The new subcommittee holding jurisdiction over the subject area of the Freedom of Information Act in the House of Representatives -- the Government Reform Committee's Subcommittee on Government Management, Finance, and Accountability -- has held a basic oversight hearing on the FOIA's governmentwide administration.

Entitled "Information Policy in the 21st Century: A Review of the Freedom of Information Act," this hearing was held on May 11 and was chaired by Representative Todd Russell Platts (R-Pa.), who chaired this subcommittee in the 108th Congress as well. In the 108th Congress, jurisdiction over the FOIA was held by another Government Reform Committee subcommittee, the same one that oversaw FOIA matters for many years in the past. Due to a change in subcommittee alignments in 109th Congress, however, the FOIA was added to the jurisdiction of Chairman Platts's subcommittee, which in the past has handled a variety of matters other than those pertaining to information policy.

The Administration was represented at this hearing by Carl Nichols, a political appointee who serves as a Deputy Assistant Attorney General in the Department of Justice's Civil Division, which handles some FOIA litigation within its Federal Programs Branch, which he oversees. He very ably presented testimony describing the FOIA's governmentwide administration from the federal agency perspective, and he was assisted in responding to the subcommittee's questions by the co-directors of OIP. See Department of Justice Testimony (May 11, 2005). His testimony relied upon the most recent report of the Justice Department's governmentwide FOIA policy activities, entitled "Description of Department of Justice Efforts to Encourage Agency Compliance with the Act" (Apr. 1, 2005), which is the major part of the Justice Department's annual FOIA report to Congress.

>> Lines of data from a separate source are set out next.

O 2.384 0.555 11.256
O 8.221 2.127 11.399
O 2.554 3.992 11.434
O 12.862 5.509 11.43
O 0.092 8.399 11.527
O 7.924 10.111 11.625
O 2.671 7.222 11.721
O 13.184 12.057 11.714
O 10.963 9.403 12.049
Zn 9.418 3.636 12.109
O 5.006 8.904 12.145
O 1.897 10.31 12.187
O 8.269 5.284 12.276
O 10.8 0.621 12.444
O 5.146 6.02 12.417
O 4.867 0.79 12.67
Zn 9.28 6.939 12.785
In 3.822 4.38 12.936
O 5.795 3.54 13.123
In 3.855 10.55 13.136
O 10.933 3.712 13.228
O 8.211 12.717 13.239
In 12.438 2.147 13.256
In 1.152 8.513 13.275

A periodic cell (In60O103Zn12, charge -1, net moment 1 μB), relaxed in HSE06:
175
Lattice="13.2983 0 0 0 13.2983 0 0 0 13.2983" pbc="T T T"
In 2.811 0.76 0.037
O 5.899 11.167 0.074
In 12.509 5.374 0.347
Zn 6.243 13.095 0.322
O 11.022 6.911 0.415
In 4.297 7.472 0.414
In 7.911 10.434 0.377
In 0.668 11.708 0.358
In 6.796 5.386 0.492
O 0.699 0.646 0.556
O 0.42 3.706 0.612
O 8.54 8.373 0.58
O 3.205 2.659 0.822
In 10.931 9.03 0.774
O 12.989 9.816 0.94
O 2.812 12.085 0.871
In 10.067 13.069 0.901
O 0.657 6.814 0.997
O 3.002 8.92 1.02
O 10.027 10.936 1.19
O 3.368 5.494 1.373
O 11.476 1.244 1.715
Zn 10.055 3.928 1.654
O 5.96 7.079 1.668
O 6.106 0.962 1.866
In 5.02 2.655 1.934
O 8.673 5.526 1.896
In 1.842 3.767 2.138
O 6.025 4.453 2.262
O 11.624 4.921 2.378
Zn 10.467 6.5 2.51
In 7.805 7.918 2.523
O 0.565 11.89 2.481
O 8.904 2.739 2.629
O 7.623 10.084 2.57
In 0.019 0.578 2.672
O 10.123 8.426 2.849
O 9.235 13.033 2.836
Zn 4.683 5.917 2.879
In 1.311 7.273 2.861
Zn 2.68 11.732 2.891
Zn 13.119 10.161 2.979
In 7.515 1.029 3.31
O 0.87 2.314 3.315
O 2.046 9.745 3.26
In 9.555 10.833 3.268
O 3.583 3.093 3.461
In 7.71 4.399 3.494
In 10.456 1.517 3.632
O 1.076 5.234 3.576
O 13.101 8.347 3.687
O 3.151 7.232 3.757
O 4.402 11.052 3.858
O 2.843 13.256 4.067
O 11.952 0.161 4.159
O 7.645 6.713 4.226
O 11.438 10.502 4.177
In 6.479 10.655 4.305
O 6.468 2.664 4.351
In 12.361 4.698 4.373
O 5.732 8.74 4.533
O 6.628 12.799 4.493
In 3.685 9.165 4.595
O 10.897 6.242 4.679
In 2.224 1.778 4.815
O 11.307 2.988 4.846
O 4.754 5.462 4.837
In 11.376 8.368 4.816
O 8.805 1.376 4.988
In 2.568 5.501 5.065
O 8.517 10.933 5.126
In 4.599 12.843 5.143
In 4.737 3.39 5.261
Zn 6.009 7.009 5.326
O 8.148 4.466 5.476
In 11.887 12.033 5.589
In 9.07 6.242 5.791
O 4.132 1.413 6.001
O 2.605 3.631 5.997
In 8.354 12.93 5.98
O 9.69 8.281 6.088
O 0.732 1.339 6.26
In 7.572 2.664 6.314
O 13.264 4.815 6.279
O 2.051 6.729 6.546
O 10.584 0.145 6.61
O 3.37 9.266 6.632
O 0.316 11.471 6.559
O 5.357 11.544 6.594
In 11.046 2.183 6.708
O 12.4 8.208 6.813
Zn 9.106 10.065 6.882
O 5.592 3.541 7.243
O 10.988 10.805 7.169
O 7.117 0.869 7.266
In 0.907 3.193 7.338
O 5.693 7.123 7.252
O 9.28 2.923 7.472
In 0.171 6.512 7.474
In 1.018 13.152 7.664
In 3.463 7.487 7.793
O 8.487 11.811 7.757
O 8.988 6.2 7.917
In 12.8 10.011 7.886
In 10.439 7.716 8.042
In 4.028 10.689 8.029
In 4.37 1.846 8.054
O 12.259 2.775 8.213
In 6.57 12.359 8.329
In 5.817 5.317 8.409
O 2.22 1.807 8.515
Zn 6.842 8.451 8.514
In 10.448 12.425 8.46
O 8.707 9.027 8.586
O 2.413 11.925 8.588
O 4.717 13.205 8.701
O 11.856 6.2 8.88
O 12.612 12.922 8.924
O 5.97 10.255 8.972
O 1.351 7.159 9.102
O 4.003 5.956 9.249
O 0.914 4.204 9.264
In 8.963 2.621 9.402
O 3.663 8.878 9.395
O 11.434 8.995 9.393
O 7.206 4.143 9.603
O 0.574 10.286 9.64
O 10 0.846 9.709
In 12.107 4.192 9.768
O 6.634 6.935 9.797
In 8.507 5.826 9.978
O 4.809 2.293 10.096
O 10.061 4.181 10.284
In 1.654 2.418 10.43
In 1.817 8.767 10.358
O 10.159 11.668 10.409
In 9.541 9.615 10.472
O 6.822 12.687 10.496
In 1.644 5.69 10.589
In 1.828 11.851 10.586
In 4.658 0.223 10.735
In 4.731 7.332 10.731
In 11.982 0.303 10.757
In 11.82 7.311 10.799
O 9.709 7.27 10.858
O 12.934 2.187 11.147
In 6.023 10.611 11.065
O 4.05 11.516 11.124
O 2.377 0.561 11.244
In 6.335 3.018 11.209
Zn 12.451 10.251 11.155
In 8.781 13.163 11.23
O 8.216 2.152 11.375
O 2.521 4.011 11.444
O 12.835 5.517 11.443
O 0.091 8.392 11.538
O 7.906 10.073 11.623
O 2.651 7.225 11.721
O 13.2 12.047 11.707
O 10.95 9.399 12.036
Zn 9.429 3.663 12.102
O 4.983 8.904 12.126
O 1.899 10.307 12.183
O 8.24 5.279 12.279
O 10.808 0.596 12.448
O 5.125 6.037 12.425
O 4.832 0.747 12.705
Zn 9.264 6.927 12.783
In 3.803 4.398 12.927
O 5.767 3.558 13.088
In 3.858 10.563 13.104
O 10.931 3.697 13.245
O 8.215 12.708 13.218
In 12.436 2.14 13.27
In 1.16 8.51 13.284

A periodic cell (In60O103Zn12, charge -1, net moment 1 μB), relaxed in HSE06:
175
Lattice="13.2983 0 0 0 13.2983 0 0 0 13.2983" pbc="T T T"
In 2.805 0.765 0.043
O 5.886 11.176 0.092
In 12.537 5.343 0.264
In 0.659 11.708 0.344
Zn 6.245 13.099 0.316
O 11.109 6.951 0.41
In 7.887 10.418 0.391
O 0.697 0.647 0.548
In 6.781 5.383 0.486
In 4.328 7.524 0.482
O 8.652 8.39 0.528
O 0.418 3.675 0.612
In 10.907 9.077 0.68
O 3.201 2.666 0.824
O 0.71 6.742 0.91
O 12.989 9.796 0.904
O 2.807 12.092 0.886
In 10.052 13.073 0.902
O 2.957 8.924 1.059
O 10.05 10.951 1.2
O 3.354 5.524 1.419
O 11.477 1.227 1.705
Zn 10.033 4.172 1.7
O 5.986 7.097 1.697
O 8.536 5.576 1.82
O 6.12 0.972 1.853
In 5.012 2.646 1.937
In 1.829 3.714 2.151
O 5.989 4.442 2.27
O 11.688 5.005 2.403
In 7.995 7.772 2.471
O 7.644 10.004 2.541
O 0.537 11.866 2.45
O 8.945 2.818 2.618
Zn 11.171 6.848 2.587
In 0.004 0.548 2.665
In 1.317 7.156 2.793
O 9.222 13.037 2.826
Zn 4.706 5.922 2.884
O 10.088 8.467 2.891
Zn 13.103 10.07 2.921
Zn 2.642 11.719 2.901
In 7.518 1.022 3.302
O 0.861 2.273 3.326
In 9.59 10.746 3.263
O 12.834 8.048 3.351
O 3.574 3.053 3.469
In 7.691 4.408 3.484
O 1.858 9.835 3.547
In 10.445 1.548 3.601
O 1.102 5.179 3.588
O 3.093 7.288 3.776
O 4.38 11.014 3.826
O 11.918 0.152 4.139
O 2.835 13.226 4.084
O 11.53 10.45 4.188
In 6.483 10.606 4.221
O 6.466 2.658 4.348
O 7.654 6.699 4.26
In 12.374 4.679 4.41
O 6.624 12.752 4.456
O 5.691 8.76 4.663
In 3.654 9.18 4.667
In 2.228 1.755 4.822
O 4.742 5.469 4.827
O 10.994 6.267 4.801
O 11.316 2.977 4.852
In 11.44 8.4 4.934
O 8.801 1.366 4.97
In 2.576 5.493 5.079
O 8.541 10.904 5.093
In 4.604 12.812 5.133
In 4.735 3.381 5.258
Zn 6.02 7.008 5.345
O 8.207 4.427 5.449
In 11.899 12.043 5.58
In 9.104 6.214 5.785
In 8.348 12.903 5.939
O 4.139 1.393 5.993
O 2.623 3.616 6.005
O 9.716 8.265 6.142
O 0.728 1.336 6.261
In 7.577 2.652 6.303
O 0.013 4.806 6.285
O 10.577 0.141 6.6
O 2.076 6.714 6.562
O 0.322 11.492 6.56
O 5.33 11.546 6.609
In 11.04 2.171 6.712
O 3.305 9.292 6.692
O 12.536 8.26 6.759
Zn 9.1 10.056 6.88
O 10.988 10.806 7.144
O 7.102 0.845 7.221
O 5.588 3.542 7.242
In 0.92 3.183 7.342
O 5.652 7.104 7.279
O 9.272 2.904 7.479
In 0.177 6.518 7.456
O 8.477 11.798 7.727
In 1.012 13.162 7.676
In 3.462 7.498 7.815
O 8.922 6.173 7.929
In 12.803 10.03 7.882
In 4.367 1.834 8.042
In 10.364 7.679 8.094
In 4.017 10.713 8.056
O 12.261 2.776 8.207
In 6.567 12.358 8.314
In 5.787 5.305 8.44
In 10.432 12.427 8.443
O 2.216 1.795 8.524
Zn 6.803 8.445 8.53
O 8.669 9.023 8.596
O 2.403 11.942 8.611
O 4.713 13.199 8.706
O 11.845 6.196 8.83
O 12.592 12.927 8.918
O 5.958 10.261 8.985
O 1.332 7.18 9.09
O 0.93 4.197 9.256
O 3.963 5.949 9.297
O 11.426 8.981 9.343
In 8.959 2.635 9.413
O 3.671 8.879 9.427
O 7.186 4.136 9.619
O 0.565 10.305 9.638
O 9.993 0.854 9.703
In 12.114 4.189 9.761
O 6.602 6.933 9.824
In 8.478 5.82 10.018
O 4.801 2.293 10.083
O 10.07 4.177 10.297
In 1.804 8.783 10.348
In 1.654 2.426 10.442
O 10.119 11.671 10.38
In 1.728 5.687 10.524
In 9.512 9.624 10.462
O 6.816 12.695 10.489
In 1.822 11.868 10.6
In 4.65 0.231 10.735
In 11.968 0.33 10.743
In 11.848 7.311 10.747
O 9.738 7.261 10.845
In 4.713 7.351 10.77
O 12.923 2.206 11.149
Zn 12.455 10.282 11.128
In 6.012 10.63 11.075
O 4.043 11.527 11.138
In 6.318 3.001 11.221
In 8.773 13.169 11.227
O 2.377 0.573 11.252
O 8.21 2.154 11.387
O 12.847 5.517 11.394
O 2.53 4.016 11.458
O 0.074 8.417 11.522
O 7.882 10.063 11.634
O 2.631 7.246 11.707
O 13.192 12.073 11.696
O 10.946 9.459 11.974
Zn 9.435 3.654 12.121
O 4.968 8.922 12.171
O 1.889 10.32 12.188
O 8.247 5.285 12.253
O 10.794 0.61 12.441
O 5.101 6.072 12.469
O 4.832 0.759 12.706
Zn 9.328 6.873 12.798
In 3.778 4.439 12.963
O 5.744 3.577 13.083
In 3.842 10.574 13.122
O 8.21 12.692 13.21
In 12.406 2.136 13.279
O 10.921 3.744 13.29
In 1.165 8.484 13.254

Also testifying from the executive branch was the new Archivist of the United States, Allen Weinstein, who oversees the National Archives and Records Administration and is a former FOIA requester himself from his days as an author and university professor. An additional perspective was provided by Linda D. Koontz, Director of Information Management at the Government Accountability Office, who presented statistics gleaned from agencies' annual FOIA reports and noted that in Fiscal Year 2004, 92% of all FOIA requests were reported "granted in full," while "[o]nly relatively small numbers were partially granted (3 percent), denied (1 percent), or not [granted] for other reasons (5 percent)." Government Accountability Office Testimony (May 11, 2005), at 15.

A second group of witnesses, representing the FOIA-requester community, consisted of Jay Smith, Chairman of the Newspaper Association of America and President of Cox Newspapers, Inc.; Ari Schwartz, Associate Director of the Center for Democracy and Technology; and Mark Tapscott, Director of the Center for Media and Public Policy and the "Guardabassi Fellow" at the Heritage Foundation. The latter, who has been a chronic critic of what he terms the FOIA's "subversion by entrenched bureaucrats," testified in his own capacity, not as a representative of his organization -- and despite broad statements made to the contrary, that likewise is true of similar testimony that he earlier presented to the Senate. Generally speaking, these witnesses were most critical of agency backlogs and delays in dealing with FOIA requests.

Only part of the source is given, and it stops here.